Each year, the Social Security Administration (SSA) matches wage and withholding information that employers send to the SSA to tax returns that those employers file with the IRS to identify discrepancies between the information they submit to both agencies. In this process, known as Annual Wage Reporting, the SSA’s primary focus is to identify discrepancies in which earnings and tax withholdings that employers reported to the IRS on filed tax returns differ from amounts that employers submitted to the SSA on Forms W-2, Wage and Tax Statement.
The SSA refers unresolved discrepancy cases to the IRS, because the IRS has the authority to penalize an employer, if the employer fails to file complete and accurate Forms W-2 and W-3, Transmittal of Wage and Tax Statements. TIGTA evaluated the IRS’s processes and procedures for working SSA Combined Annual Wage Reporting discrepancy cases, and found that the IRS did not always assess penalties against employers who did not reply to the IRS’s requests to resolve SSA-reported discrepancies, as required by law.
TIGTA’s analysis of discrepancy cases for Tax Year 2011 found that the IRS did not correctly assess more than $200 million in penalties on 32 cases. A comparison of wages and withholding reported by these 32 employers on their tax return to Forms W-2 submitted to the SSA identified underreported Form W-2 wages totaling more than $2 billion. The IRS had not established a process to identify these cases and, as a result, the penalties were not assessed as required.

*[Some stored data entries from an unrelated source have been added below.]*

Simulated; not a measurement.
{"formula": "La2YIr4Ge3", "space_group": "P-4m2", "property": "optical response and colour of a metal", "method": {"name": "r²SCAN", "program": "dft", "known_error": "In our tests on 21 metals, its reflectance near 633 nm missed the measured one by 4 percentage points in the median, but by 19 to 28 in copper, TiN and AuAl₂, and in an earlier test by 38 in VN."}, "notes": ["The spectrum is that of independent particles, without local fields or spin–orbit coupling. The free electrons' damping isn't calculated, but taken as 0.1 eV. The transitions between bands are smeared by 0.1 eV, and their lifetimes, which would smooth peaks and dips, are left out.", "A reflectance is a flat surface's at normal incidence, and the colour is that of its mirror reflection in daylight. They and ε are means over polarisations. The film is free-standing and has that mean ε, and the sunlight is AM1.5G. The sphere is far smaller than the wavelength, and a value for a range is a mean over photon energy. The dip is the lowest clear local minimum from 390 to 750 nm, and its place is only rough.", "r²SCAN misplaces the f levels of La, so the transitions from or to them are unreliable.", "The lowest plasmon is taken as the first energy at which ε₁ rises through zero with an ε₂ under 2, or under 5 if that zero is sharp. The strongest peak of energy loss can lie far higher. Over 8 eV ε₁ often grazes zero, so the plasmon can be many eV wide, and another zero could have counted. Its energy hasn't been tested against measurement."], "structure": {"cell": {"a": 4.215, "c": 11.218}, "sites": [["La", "2g", 0, 0.5, 0.2666], ["Y", "1a", 0, 0, 0], ["Ir", "1c", 0.5, 0.5, 0.5], ["Ir", "1d", 0, 0, 0.5], ["Ir", "2g", 0, 0.5, 0.84], ["Ge", "1b", 0.5, 0.5, 0], ["Ge", "2g", 0, 0.5, 0.6191]], "relaxed_in": "r²SCAN", "starting_structure": "a calculated one from the Alexandria database"}, "values": {"unscreened_plasma_energy_of_free_electrons_eV": 3.19, "least_unscreened_plasma_energy_over_polarisations_eV": 3.08, "polarisation_of_plasmon_and_onset": "none, as they are those of the mean ε", "lowest_plasmon_eV": 14.91, "interband_onset_eV": null, "reflectance_percent": {"450 nm": 45, "550 nm": 47, "633 nm": 42, "650 nm": 42}, "permittivity_at_633_nm": {"ε1": 11, "ε2": 14}, "dip_in_reflectance": {"wavelength_nm": 670, "reflectance_percent": 42}, "interband_ε2": {"0.5 eV": 34, "0.75 eV": 29, "1 eV": 22, "1.25 eV": 19, "1.5 eV": 15, "2 eV": 14, "3 eV": 18, "5 eV": 9.2}, "colour_CIELAB": {"L*": 74, "a*": -5, "b*": 1, "C*": 5}, "sunlight_absorbed_by_an_opaque_piece_percent": 52, "daylight_through_a_10_nm_film_percent": 25, "width_of_hyperbolic_range_eV": 0.0, "absorption_of_a_small_sphere_in_water_um2_per_um3": {"400 to 700 nm": 11, "700 to 1350 nm": 5.9}, "mean_interband_ε2_from_800_to_2500_nm": 23}, "ground_state": {"method": "r²SCAN", "program": "dft", "energy_above_hull_meV_per_atom": 57, "magnetic_order": "none"}, "notes_on_the_results": {"notes": ["The free electrons' plasma energy is 3.19 eV (3.2 across c and 3.1 along c). The mean ε₁ first rises through zero at 0.85 eV, but with an ε₂ of 25 that is too damped to count as a plasmon. The lowest zero that is sharp, or has little loss, is the plasmon at 14.91 eV.", "Up to 8 eV, the mean ε₂ of the transitions between bands has a local peak of 20 at 2.4 eV. It is already over 1 at 0.3 eV, the lowest energy that is looked at, so no onset is given. A clear window, in which it stays under 1 just above the plasmon, is looked for only where the plasmon lies under 5 eV.", "At 633 nm, depending on the polarisation, it reflects 43% across c and 40% along c, a contrast of 3 points.", "The absorption of a small sphere of it in water has no strong, clear peak between 0.5 and 5 eV, but rises to 51 μm² per μm³ by 5 eV. The sphere's plasmon needs ε₁ near −3.5 and a small ε₂.", "From 3.34 eV to 5.44 eV, ε₁ is negative for one polarisation and positive for another, and that is the widest of several such stretches. But to count as hyperbolic it has to be larger in size than ε₂ in both, and no such range is 0.05 eV wide. Within that stretch it comes nearest at 3.41 eV, where ε is 2.2 + 15i across c and −2.7 + 20i along c."]}, "run_times": {"this_property": ["r²SCAN single point with independent-particle optics (10 atoms, 300 k-points, 75-point k-mesh for the optics, 181 bands, k·p interpolation between the k-points): 94 s on 4 vCPUs (AMD EPYC)."]}}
first); contacts within 1.17 times their covalent radii and 0.7 Å of both atoms' shortest: Co–As 13.3 per nm² at 2.27–2.82 Å, Mn–As 6.7 per nm² at 2.41–2.81 Å, Si–As 1.3 per nm² at 2.50 Å, Co–Cd 6.7 per nm² at 2.63–2.82 Å, Si–Cd 1.3 per nm² at 2.78 Å, Mn–Cd 4.0 per nm² at 2.79–3.02 Å", "structure": {"cell_A": [[0.0, 7.997, 0.0], [-9.402, 0.0, 0.0], [0.0, 0.0, 50.4]], "symbols": "Cd As As As As Cd Cd As As As As Cd Cd As As As As Cd Cd As As As As Cd Cd As As As As Cd Cd As As As As Cd Cd As As As As Cd Cd As As As As Cd Cd As As As As Cd Cd As As As As Cd Cd As As As As Cd Cd As As As As Cd Co Co Mn Si Co Co Mn Si Co Co Mn Si Co Co Mn Si Co Co Mn Si Co Co Mn Si Co Co Mn Si Co Co Mn Si Co Co Mn Si Co Co Mn Si Co Co Mn Si Co Co Mn Si Co Co Mn Si Co Co Mn Si Co Co Mn Si Co Co Mn Si Co Co Mn Si Co Co Mn Si Co Co Mn Si Co Co Mn Si Co Co Mn Si Co Co Mn Si", "substrate_atoms": 72, "positions_from_the_learned_potential_A": [[-9.32, 0.51, 7.53], [-2.71, 2.21, 7.62], [-4.11, 3.61, 9.06], [-1.85, 0.55, 9.23], [-0.54, 2.1, 10.63], [-2.4, 4.06, 11.05], [-3.61, 0.09, 11.31], [-0.59, 5.99, 11.67], [-1.76, 7.51, 13.17], [-4.11, 4.48, 13.17], [-2.94, 6.0, 14.69], [-0.0, 0.0, 15.17], [-1.18, 4.0, 15.17], [-2.94, 2.0, 15.65], [-4.11, 3.51, 17.17], [-1.76, 0.48, 17.17], [-0.59, 2.0, 18.68], [-2.35, 4.0, 19.17], [-3.53, 0.0, 19.17], [-0.59, 6.0, 19.65], [-1.76, 7.51, 21.17], [-4.11, 4.48, 21.17], [-2.94, 6.0, 22.68], [-0.0, 0.0, 23.17], [-1.18, 4.0, 23.17], [-2.94, 2.0, 23.65], [-4.11, 3.51, 25.17], [-1.76, 0.48, 25.17], [-0.59, 2.02, 26.68], [-2.4, 4.12, 27.04], [-3.54, 7.82, 27.04], [-0.75, 5.97, 27.83], [-2.92, 0.85, 29.52], [-2.95, 3.37, 29.54], [-1.61, 6.15, 30.25], [-0.28, 2.06, 29.96], [-4.62, 0.51, 7.53], [-7.41, 2.21, 7.62], [-8.81, 3.61, 9.06], [-6.55, 0.55, 9.23], [-5.24, 2.1, 10.63], [-7.1, 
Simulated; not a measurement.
{"formula": "LaPd2PtP", "space_group": "P4/nmm", "property": "relaxed structure and formation energy", "method": {"name": "r²SCAN", "program": "our DFT code", "known_error": "On compounds other than oxides and halides in our tests, it missed measured formation enthalpies by 0.06 eV per atom and volumes by 1.6% on average. Its competing phases and elements may have used any of our builds. Put on one zero, their energies agreed within 0.13 meV per atom in nine of ten, but about one magnetic run in fifty ended in another state."}, "notes": ["A learned potential took the relaxation's first steps, and DFT finished it. No distortion of lower symmetry was looked for, except any that an order of spins or orbitals brings, so the crystal may be unstable against one.", "The values with spin–orbit coupling rest on a further run, with no atom moved. All the others leave it out. In our tests on six compounds, our DFT code and VASP differed by 0.01 eV per atom on average in the coupling's effect on the formation energy.", "The hull is built from a list of measured and predicted phases of these elements, in the same method. Most of those were relaxed by a learned potential and then loosely by DFT, which in a few left the potential's cell as it was.", "In our tests the cohesive energies of 22 transition metals missed by 0.4 eV per atom on average, and a compound carries its elements' errors in proportion.", "The states at the Fermi level are averaged over about 0.1 eV.", "Our list of phases has no other structure of this formula, so none was compared."], "structure": {"origin_choice": 2, "cell": {"a": 5.804, "c": 5.505}, "sites": [["La", "2a", 0.75, 0.25, 0], ["Pd", "4e", 0, 0, 0.5], ["Pt", "2c", 0.25, 0.25, 0.1485], ["P", "2c", 0.25, 0.25, 0.7272]], "relaxed_in": "r²SCAN", "before_relaxation": {"source": "a calculated one, made by putting other elements into a structure from the Materials Project or the Crystallography Open Database and relaxing it with the learned potential PET-OMat", "space_group": "P4/nmm", "origin_choice": 2, "cell": {"a": 5.821, "c": 5.52}, "sites": [["La", "2a", 0.75, 0.25, 0], ["Pd", "4e", 0, 0, 0.5], ["Pt", "2c", 0.25, 0.25, 0.1513], ["P", "2c", 0.25, 0.25, 0.7313]]}}, "values": {"formation_energy_eV_per_atom": -1.075, "energy_above_hull_meV_per_atom": 0, "cohesive_energy_eV_per_atom": 5.31, "band_gap_eV": 0.0, "states_at_fermi_level_per_eV_per_atom": 0.39, "unenhanced_sommerfeld_coefficient_mJ_per_K2_per_mol_of_atoms": 0.91, "density_g_per_cm3": 10.35, "volume_Å3_per_atom": 18.54, "magnetic_order": "none", "formation_energy_with_spin_orbit_eV_per_atom": -1.058, "band_gap_with_spin_orbit_eV": 0.0, "states_at_fermi_level_with_spin_orbit_per_eV_per_atom": 0.39, "dimensions_of_bonding": 3, "is_polar": false, "nearest_neighbours_Å": {"Pt–P": 2.32, "Pd–P": 2.4, "La–Pt": 3.01}, "neighbours": {"La": "4 Pt at 3.01 Å, 4 P at 3.27 Å and 8 Pd at 3.43 Å", "Pd": "2 P at 2.40 Å (180° apart), 2 Pt at 2.82 Å, 4 Pd at 2.90 Å and 4 La at 3.43 Å", "Pt": "1 P at 2.32 Å, 4 Pd at 2.82 Å and 4 La at 3.01 Å", "P": "1 Pt at 2.32 Å, 4 Pd at 2.40 Å and 4 La at 3.27 Å"}, "lowest_mixture_of_other_formulas": [{"formula": "LaPd3P", "space_group": "Aea2", "share_of_atoms": 0.5, "formation_energy_eV_per_atom": -0.986, "structure_is_by_analogy": true}, {"formula": "La2Pt8P", "space_group": "Amm2", "share_of_atoms": 0.275, "formation_energy_eV_per_atom": -1.026, "structure_is_by_analogy": true}, {"formula": "La2Pd4P3", "space_group": "I-4m2", "share_of_atoms": 0.225, "formation_energy_eV_per_atom": -1.188, "structure_is_by_analogy": true}], "energy_above_that_mixture_meV_per_atom": -33}, "notes_on_the_results": {"notes": ["Through its 4 P, La shares edges with 4 La, and corners with 4 La (La–P–La 125°). That count leaves out Pd and Pt.", "The formation energy is relative to double hcp La, fcc Pd (ferromagnetic in r²SCAN, unlike the real metal; the moments lower that metal by about 10 meV per Pd atom), fcc Pt and black P (measured enthalpies usually start from red P or else from white P, which lies higher).", "No lower state came from starting with parallel spins."]}, "run_times": {"relaxation_and_ground_state": ["The learned potential PET-MAD, first guess at the structure, which DFT may not use (10 atoms): 16 s on 4 vCPUs (AMD EPYC).", "Our DFT code, r²SCAN single point, 5 runs (10 atoms): from 9 s (180 k-points, light settings) to 18 s (490 k-points) on 4 vCPUs (AMD EPYC), summing to 69 s.", "Our DFT code, r²SCAN relaxation (10 atoms, 200 k-points, 6 steps): 24 s on 4 vCPUs (AMD EPYC).", "Our DFT code, r²SCAN single point with band energies (10 atoms, 250 k-points, bands at 138 k-points): 11 s on 16 vCPUs (AMD EPYC).", "Our DFT code, r²SCAN single point with density of states (10 atoms, 108 k-points, 864-point k-mesh for the density of states): 19 s on 4 vCPUs (AMD EPYC).", "Our DFT code, r²SCAN+SOC single point with density of states (10 atoms, 108 k-points, 864-point k-mesh for the density of states): 21 s on 16 vCPUs (AMD EPYC).", "Together these used 17 vCPU-minutes."]}}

In addition, TIGTA’s analysis of discrepancy cases identified that the IRS excluded 22,814 of the 134,937 cases referred from the SSA. Of the 22,814 cases, 608 were excluded because of computer programming errors. As a result, the IRS did not assess more than $22 million in penalties. A comparison of wages and withholding reported by these 608 employers identified underreported Forms W-2 wages totaling more than $225 million. As part of a settlement agreement from a lawsuit to force prompt resolution of the backlog of unreconciled cases, the IRS is required to work all cases that the SSA refers. IRS management indicated that the 608 cases were erroneously excluded because of computer programming errors.
“It is important that the IRS hold employers accountable for filing complete and accurate wage information,” said J. Russell George, Treasury Inspector General for Tax Administration. “Discrepancies in the wages credited to an individual’s Social Security account may affect the amount of Social Security benefits available to the employee upon retirement,” he added.
TIGTA recommended that the IRS (1) develop a process to identify and ensure that penalties are assessed as required on those employers who do not reply to the IRS’s requests for missing Forms W-2, and (2) correct computer programming errors to ensure that cases are accurately reflected as needing to be worked and penalties assessed when appropriate. The IRS agreed with TIGTA’s recommendations and plans appropriate corrective actions.
Read the report.
Note: The difference between the date TIGTA issues an audit report to the Internal Revenue Service and the date TIGTA publicly releases the report is due to TIGTA's internal review process to ensure that public release is in compliance with Federal confidentiality laws.